WHAT IS NEEDED ▸ What the task needs is the data below, written out verbatim.

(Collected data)
PbZrO4 in P2/c (temperature: 300, grain: 20) was studied in DFT (r2SCAN), where its phonon thermal conductivity along the c axis at 300 K from r2SCAN Boltzmann transport calculations equals 9.99 W/m-K.
Within DFT (r2SCAN), a (1 0 0) slab of orthorhombic Sc$_{3}$As$_{2}$ in Pnma is found to have a work function φ of 3.46 eV.
orthorhombic CaRuO$_{3}$ (calcium ruthenium trioxide) in Pnma was studied in Meep, on r2SCAN, where its polarization extinction ratio (PER) of the wire grid at 365 nm equals 17.7 dB and its pass-axis transmittance of the wire grid at 365 nm equals 67 %.
Within DFT (r2SCAN), monoclinic Sc$_{5}$Se$_{6}$ in C2/m is found to have a mass per unit volume of 4.82 g/cm3, an E$_{hull}$ (compound itself excluded from the hull) of 22 meV atom⁻¹, a cohesive energy of the solid of 5.13 eV per atom and a N(E$_{F}$) of 0.38 per eV per atom.
Within DFT (r2SCAN), a (11$\bar{2}$0) slab of trigonal ordered Mg$_{0.2}$Zn$_{0.8}$S in P3m1 is found to have an ionization potential (IP) of 6.35 eV.
monoclinic Sc$_{2}$GeO$_{5}$ in C2/c was studied in Boltzmann equation in r2SCAN, where its off-diagonal fraction κ$_{OD}$/κ$_{L}$ at 300 K (BTE, r2SCAN) equals 7.96 % and its mean fractional phonon linewidth at T = 300 K from r²SCAN Boltzmann transport calculations equals 1.25 %.
rhombohedral Pt$_{2}$CsS$_{3}$ in R$\bar{3}$m was studied in r2SCAN, of the electrons alone, at long wavelengths, where its birefringence equals 1.034 and its refraction index equals 2.672.
rhombohedral SnZrO$_{3}$ in R3m was studied in hybrid DFT (HSE06), where its theoretical E$_{gap}$ equals 3.76 eV.
monoclinic ZrRb$_{2}$Te$_{3}$ in P2$_{1}$/c was studied in strained cells' levels (r2SCAN, without spin-orbit coupling), where its electron deformation potential equals 1.8 eV.
rhombohedral Ba$_{2}$MgB$_{2}$O$_{6}$ in R$\bar{3}$m (gap: HSE06, wavelength: 420, thickness: 500) was studied in r2SCAN with independent particles and HSE06's gap, where absorption reaches 1 per μm (remark: 0.60 eV above the gap), where its optical absorption edge taken at α = 1 μm⁻¹ equals 7.21 eV.
rhombohedral Ba$_{4}$O$_{3}$ in R$\bar{3}$m was studied in DFT (r2SCAN), where its clean-limit London penetration depth (r2SCAN, with any spin-orbit correction) equals 97 nm, its ξ$_{clean}$ (r²SCAN, incl. spin-orbit coupling correction, if any) equals 3382 nm, its twice the first moment of the Eliashberg function α²F(ω) equals 129 meV² and its ω$_{log}$ (r2SCAN, with any SOC correction) equals 11.2 meV.
Within DFT (PBEsol), hexagonal Tc$_{2}$N in P6$_{3}$/mmc is found to have a G of 183 GPa and a Young modulus of 473 GPa.
Within hybrid DFT (HSE06), orthorhombic Ag$_{3}$PS$_{4}$ (silver orthothiophosphate) in Pmn2$_{1}$ is found to have a theoretical smallest direct band-gap energy E$_{g}$,dir of 2.24 eV. In experiments on it, the band gap is 2.43 eV (powder, diffuse reflectance).
InGaO2 in Ima2 (temperature: 300, grain: 20) was studied in hybrid DFT (HSE06), where its maximum directional lattice thermal conductivity κ$_{lat}$ at T = 300 K (BTE with HSE06 force constants) equals 1.66 W/m-K, its isotopically pure mean κ$_{L}$ at 300 K (HSE06, BTE) equals 1.43 W/m-K, its four-phonon scattering rate normalized to the total rate for heat-carrying phonons at 300 K (BTE at the HSE06 level) equals 20.8 %, its κ-weighted median phonon MFP (HSE06, BTE, 300 K) equals 3.5 nm, its phonon thermal conductivity along a at 300 K from the BTE with HSE06 force constants equals 1.66 W/m-K and its HSE06 phonon thermal conductivity in the b direction at 300 K from Boltzmann transport theory equals 1.26 W/m-K.
Within DFT (r2SCAN), berthierite (FeSb2S4) in Pnma is found to have a minimum optical phonon frequency at q = 0 of 40 cm^-1.
Within DFT (r2SCAN), trigonal TaLiTeO$_{6}$ in P$\bar{3}$1c (temperature: 300) is found to have a phonon thermal conductivity along the c axis at 300 K from r2SCAN Boltzmann transport calculations of 17.37 W/m-K.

TASK SOLUTION ▸
PbZrO4 in P2/c (temperature: 300, grain: 20) was studied in DFT (r2SCAN), where its phonon thermal conductivity along the c axis at 300 K from r2SCAN Boltzmann transport calculations equals 9.99 W/m-K.
Within DFT (r2SCAN), a (1 0 0) slab of orthorhombic Sc$_{3}$As$_{2}$ in Pnma is found to have a work function φ of 3.46 eV.
orthorhombic CaRuO$_{3}$ (calcium ruthenium trioxide) in Pnma was studied in Meep, on r2SCAN, where its polarization extinction ratio (PER) of the wire grid at 365 nm equals 17.7 dB and its pass-axis transmittance of the wire grid at 365 nm equals 67 %.
Within DFT (r2SCAN), monoclinic Sc$_{5}$Se$_{6}$ in C2/m is found to have a mass per unit volume of 4.82 g/cm3, an E$_{hull}$ (compound itself excluded from the hull) of 22 meV atom⁻¹, a cohesive energy of the solid of 5.13 eV per atom and a N(E$_{F}$) of 0.38 per eV per atom.
Within DFT (r2SCAN), a (11$\bar{2}$0) slab of trigonal ordered Mg$_{0.2}$Zn$_{0.8}$S in P3m1 is found to have an ionization potential (IP) of 6.35 eV.
monoclinic Sc$_{2}$GeO$_{5}$ in C2/c was studied in Boltzmann equation in r2SCAN, where its off-diagonal fraction κ$_{OD}$/κ$_{L}$ at 300 K (BTE, r2SCAN) equals 7.96 % and its mean fractional phonon linewidth at T = 300 K from r²SCAN Boltzmann transport calculations equals 1.25 %.
rhombohedral Pt$_{2}$CsS$_{3}$ in R$\bar{3}$m was studied in r2SCAN, of the electrons alone, at long wavelengths, where its birefringence equals 1.034 and its refraction index equals 2.672.
rhombohedral SnZrO$_{3}$ in R3m was studied in hybrid DFT (HSE06), where its theoretical E$_{gap}$ equals 3.76 eV.
monoclinic ZrRb$_{2}$Te$_{3}$ in P2$_{1}$/c was studied in strained cells' levels (r2SCAN, without spin-orbit coupling), where its electron deformation potential equals 1.8 eV.
rhombohedral Ba$_{2}$MgB$_{2}$O$_{6}$ in R$\bar{3}$m (gap: HSE06, wavelength: 420, thickness: 500) was studied in r2SCAN with independent particles and HSE06's gap, where absorption reaches 1 per μm (remark: 0.60 eV above the gap), where its optical absorption edge taken at α = 1 μm⁻¹ equals 7.21 eV.
rhombohedral Ba$_{4}$O$_{3}$ in R$\bar{3}$m was studied in DFT (r2SCAN), where its clean-limit London penetration depth (r2SCAN, with any spin-orbit correction) equals 97 nm, its ξ$_{clean}$ (r²SCAN, incl. spin-orbit coupling correction, if any) equals 3382 nm, its twice the first moment of the Eliashberg function α²F(ω) equals 129 meV² and its ω$_{log}$ (r2SCAN, with any SOC correction) equals 11.2 meV.
Within DFT (PBEsol), hexagonal Tc$_{2}$N in P6$_{3}$/mmc is found to have a G of 183 GPa and a Young modulus of 473 GPa.
Within hybrid DFT (HSE06), orthorhombic Ag$_{3}$PS$_{4}$ (silver orthothiophosphate) in Pmn2$_{1}$ is found to have a theoretical smallest direct band-gap energy E$_{g}$,dir of 2.24 eV. In experiments on it, the band gap is 2.43 eV (powder, diffuse reflectance).
InGaO2 in Ima2 (temperature: 300, grain: 20) was studied in hybrid DFT (HSE06), where its maximum directional lattice thermal conductivity κ$_{lat}$ at T = 300 K (BTE with HSE06 force constants) equals 1.66 W/m-K, its isotopically pure mean κ$_{L}$ at 300 K (HSE06, BTE) equals 1.43 W/m-K, its four-phonon scattering rate normalized to the total rate for heat-carrying phonons at 300 K (BTE at the HSE06 level) equals 20.8 %, its κ-weighted median phonon MFP (HSE06, BTE, 300 K) equals 3.5 nm, its phonon thermal conductivity along a at 300 K from the BTE with HSE06 force constants equals 1.66 W/m-K and its HSE06 phonon thermal conductivity in the b direction at 300 K from Boltzmann transport theory equals 1.26 W/m-K.
Within DFT (r2SCAN), berthierite (FeSb2S4) in Pnma is found to have a minimum optical phonon frequency at q = 0 of 40 cm^-1.
Within DFT (r2SCAN), trigonal TaLiTeO$_{6}$ in P$\bar{3}$1c (temperature: 300) is found to have a phonon thermal conductivity along the c axis at 300 K from r2SCAN Boltzmann transport calculations of 17.37 W/m-K.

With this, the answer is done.